Most farmers have a great challenge when it comes to storage of their grains especially due to lack of stores forcing most of them to sell immediately after harvest when prices are low. Most farmers have over time used traditional methods for preservation of grain as well as adopting advanced technologies that are cost effective, reliable and easy to use to minimize losses.
Some farmers are also faced with the challenge of marketing their maize after harvest.
Late harvesting provides a conducive environment for pest infestation.
Timely harvesting of crops like maize should be done before the husks starts opening up, which exposes the grains to pests and rain water and this causes rotting.
Early harvesting helps farmers in numerous ways such as enabling the farmer to efficiently plan for the next season’s farming operations, it reduces losses due to pest infestation from maize weevils and larger grain borer (LBG) and it also minimizes chances for use of chemical dust which have become resistant to these pests.

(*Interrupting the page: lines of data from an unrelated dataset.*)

Simulation summary

Compound, Symmetry, Functional, Remark, Result, measured
tetragonal GdNbIr2Sb2, "I-42d, no. 122", r²SCAN, -, maximum local magnetic moment 7.04 μ_B; magnetisation μ_0M 0.00 T; energy gain of the FM state over the most stable alternative spin configuration -4 meV per magnetic atom, -
orthorhombic CrAsTe, "Pca21, no. 29", PBE, -, maximum local magnetic moment 2.82 μ_B; magnetisation μ_0M 0.54 T; energy gain of the FM state over the most stable alternative spin configuration 34 meV per magnetic atom, -
CoAlCrS4, Imma, r²SCAN, -, maximum local magnetic moment 2.68 μ_B; magnetisation μ_0M 0.00 T; energy gain of the FM state over the most stable alternative spin configuration -53 meV per magnetic atom, -
monoclinic RbMn2I3Br2, "C2, no. 5", r²SCAN, -, maximum local magnetic moment 4.27 μ_B; magnetisation μ_0M 0.00 T; energy gain of the FM state over the most stable alternative spin configuration -37 meV per magnetic atom, -
trigonal Li7NiN2, "P3m1, no. 156", r²SCAN, -, maximum local magnetic moment 0.67 μ_B; magnitude of the spin polarization at the Fermi level 88 %, -
Mn4Pt5Ga, Amm2, PBE, -, maximum local magnetic moment 3.53 μ_B; magnetisation μ_0M 0.00 T; magnitude of the spin polarization at the Fermi level 0.0 %; energy gain of the FM state over the most stable alternative spin configuration -212 meV per magnetic atom, -
CaFeO4, I41/amd, r²SCAN+U, -, maximum local magnetic moment 1.38 μ_B; magnetisation μ_0M 0.00 T; energy gain of the FM state over the most stable alternative spin configuration -17 meV per magnetic atom, -
Mn4AsF5, C2, r²SCAN+U, -, maximum local magnetic moment 4.16 μ_B; magnetisation μ_0M 0.00 T; energy gain of the FM state over the most stable alternative spin configuration -28 meV per magnetic atom, -
orthorhombic yttrium chromite, -, r²SCAN, -, maximum local magnetic moment 2.34 μ_B; magnetisation μ_0M 0.00 T; energy gain of the FM state over the most stable alternative spin configuration -34 meV per magnetic atom, "ordered moment 2.45 μB (for Cr, at 12 K, by neutron diffraction, on a powder)"
rhombohedral Zr2Fe3Al, "R-3m, no. 166", r²SCAN, -, maximum local magnetic moment 2.42 μ_B; magnetisation μ_0M 0.00 T; magnitude of the spin polarization at the Fermi level 0.0 %; energy gain of the FM state over the most stable alternative spin configuration -10 meV per magnetic atom, -
tetragonal VSbOF5, "I4mm, no. 107", r²SCAN+U, -, maximum local magnetic moment 0.72 μ_B; magnetisation μ_0M 0.07 T; energy gain of the FM state over the most stable alternative spin configuration 0.0 meV per magnetic atom, -
orthorhombic Cr5As3, "Pnma, no. 62", r²SCAN+rVV10, the magnetic order is undecided, maximum local magnetic moment 3.37 μ_B; magnetisation μ_0M 0.34 T; magnitude of the spin polarization at the Fermi level 35 %; energy gain of the FM state over the most stable alternative spin configuration -203 meV per magnetic atom, -
monoclinic TlFeTe2, "C2/m, no. 12", r²SCAN+rVV10, -, maximum local magnetic moment 3.23 μ_B; magnetisation μ_0M 0.00 T; energy gain of the FM state over the most stable alternative spin configuration -297 meV per magnetic atom, -
hexagonal LuIr2Be3, "P6/mmm, no. 191", r²SCAN, -, maximum local magnetic moment 0.13 μ_B; magnetisation μ_0M 0.08 T; magnitude of the spin polarization at the Fermi level 32 %; energy gain of the FM state over the most stable alternative spin configuration 6 meV per magnetic atom, -
LiCoSbO4, P4122, r²SCAN+U, -, maximum local magnetic moment 2.50 μ_B; magnetisation μ_0M 0.00 T; energy gain of the FM state over the most stable alternative spin configuration -6 meV per magnetic atom, -
tetragonal Li2FePdO4, "I-4m2, no. 119", r²SCAN, -, maximum local magnetic moment 3.82 μ_B; magnetisation μ_0M 0.00 T; magnitude of the spin polarization at the Fermi level 0.0 %; energy gain of the FM state over the most stable alternative spin configuration -188 meV per magnetic atom, -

To minimize maize spoilage after harvesting; one should sweep clean the storage facility floor to remove any grains scattered from the floor.
Spoilt grains should be buried or burned, ensure that the holes and leaks in the storage bags or bins are patched to prevent grain loss.

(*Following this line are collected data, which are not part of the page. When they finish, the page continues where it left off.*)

Ba₂TiRuO₆ (space group #123) | PBEsol+DMFT | largest lasting moment of a d shell in the paramagnet: 0.940 μB | largest instantaneous moment of a d shell: 1.757 μB
SrCo2PAs (space group I4mm) | PBEsol+DMFT | largest lasting moment of a d shell in the paramagnet: 0.261 μB | largest instantaneous moment of a d shell: 1.409 μB | mass enhancement of the quasiparticles: 1.416
CoV, (110)-oriented film, about 10 Å thick, with Ru for the outermost Co | PBEsol+DMFT | largest lasting moment of a d shell in the paramagnet: 0.759 μB | largest instantaneous moment of a d shell: 1.970 μB | mass enhancement of the quasiparticles: 1.925
Fe₄CoAl₅ (space group #123), neutral vacant aluminum site (site 2 of 3), 40-atom cell | PBEsol+DMFT | largest lasting moment of a d shell in the paramagnet: 1.155 μB | largest instantaneous moment of a d shell: 1.991 μB
Ni₄Au₂Ag₃ (space group #12) | PBEsol+DMFT | largest lasting moment of a d shell in the paramagnet: 0.466 μB | largest instantaneous moment of a d shell: 1.010 μB | mass enhancement of the quasiparticles: 2.942
Fe3PtNi2 (space group Pmma), (100) surface, 3.6 Å film | PBEsol+DMFT | largest lasting moment of a d shell in the paramagnet: 2.795 μB | largest instantaneous moment of a d shell: 2.931 μB
ScNbO₄ (scandium niobate) (space group #12), iron substitutional on scandium, 1 in 6 | PBEsol+DMFT | largest lasting moment of a d shell in the paramagnet: 4.707 μB | largest instantaneous moment of a d shell: 4.735 μB
MnFe2Ni3 (space group P4/mmm) | PBEsol+DMFT | largest lasting moment of a d shell in the paramagnet: 2.305 μB | largest instantaneous moment of a d shell: 2.861 μB
L21 TiMn₂Ge | PBEsol+DMFT | largest lasting moment of a d shell in the paramagnet: 0.861 μB | largest instantaneous moment of a d shell: 2.087 μB | mass enhancement of the quasiparticles: 1.976
Mg₃MnN₃ (space group #63) | PBEsol+DMFT | largest lasting moment of a d shell in the paramagnet: 2.219 μB | largest instantaneous moment of a d shell: 2.623 μB
Ba₂CuO₃ (space group #71), lanthanum substitutional on barium, 1 in 10 | PBEsol+DMFT | largest lasting moment of a d shell in the paramagnet: 0.357 μB | largest instantaneous moment of a d shell: 0.890 μB
La₄Ti₂Zn₂Bi₃AsO₄ (space group #42) | PBEsol+DMFT | largest lasting moment of a d shell in the paramagnet: 0.578 μB | largest instantaneous moment of a d shell: 1.765 μB | mass enhancement of the quasiparticles: 1.369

One should also sample the grains before storing to get a clear picture of grain condition. Most insects prefer maize still in cobs for easier movement hence shelling the maize minimizes infestation and helps in monitoring pest damage.
Do not mix newly harvested grains with old stock which may contain insects,
Ensure the store has adequate ventilation to facilitate free flow of air. It is also recommended that the store should be raised with rat guards in place to keep away rats.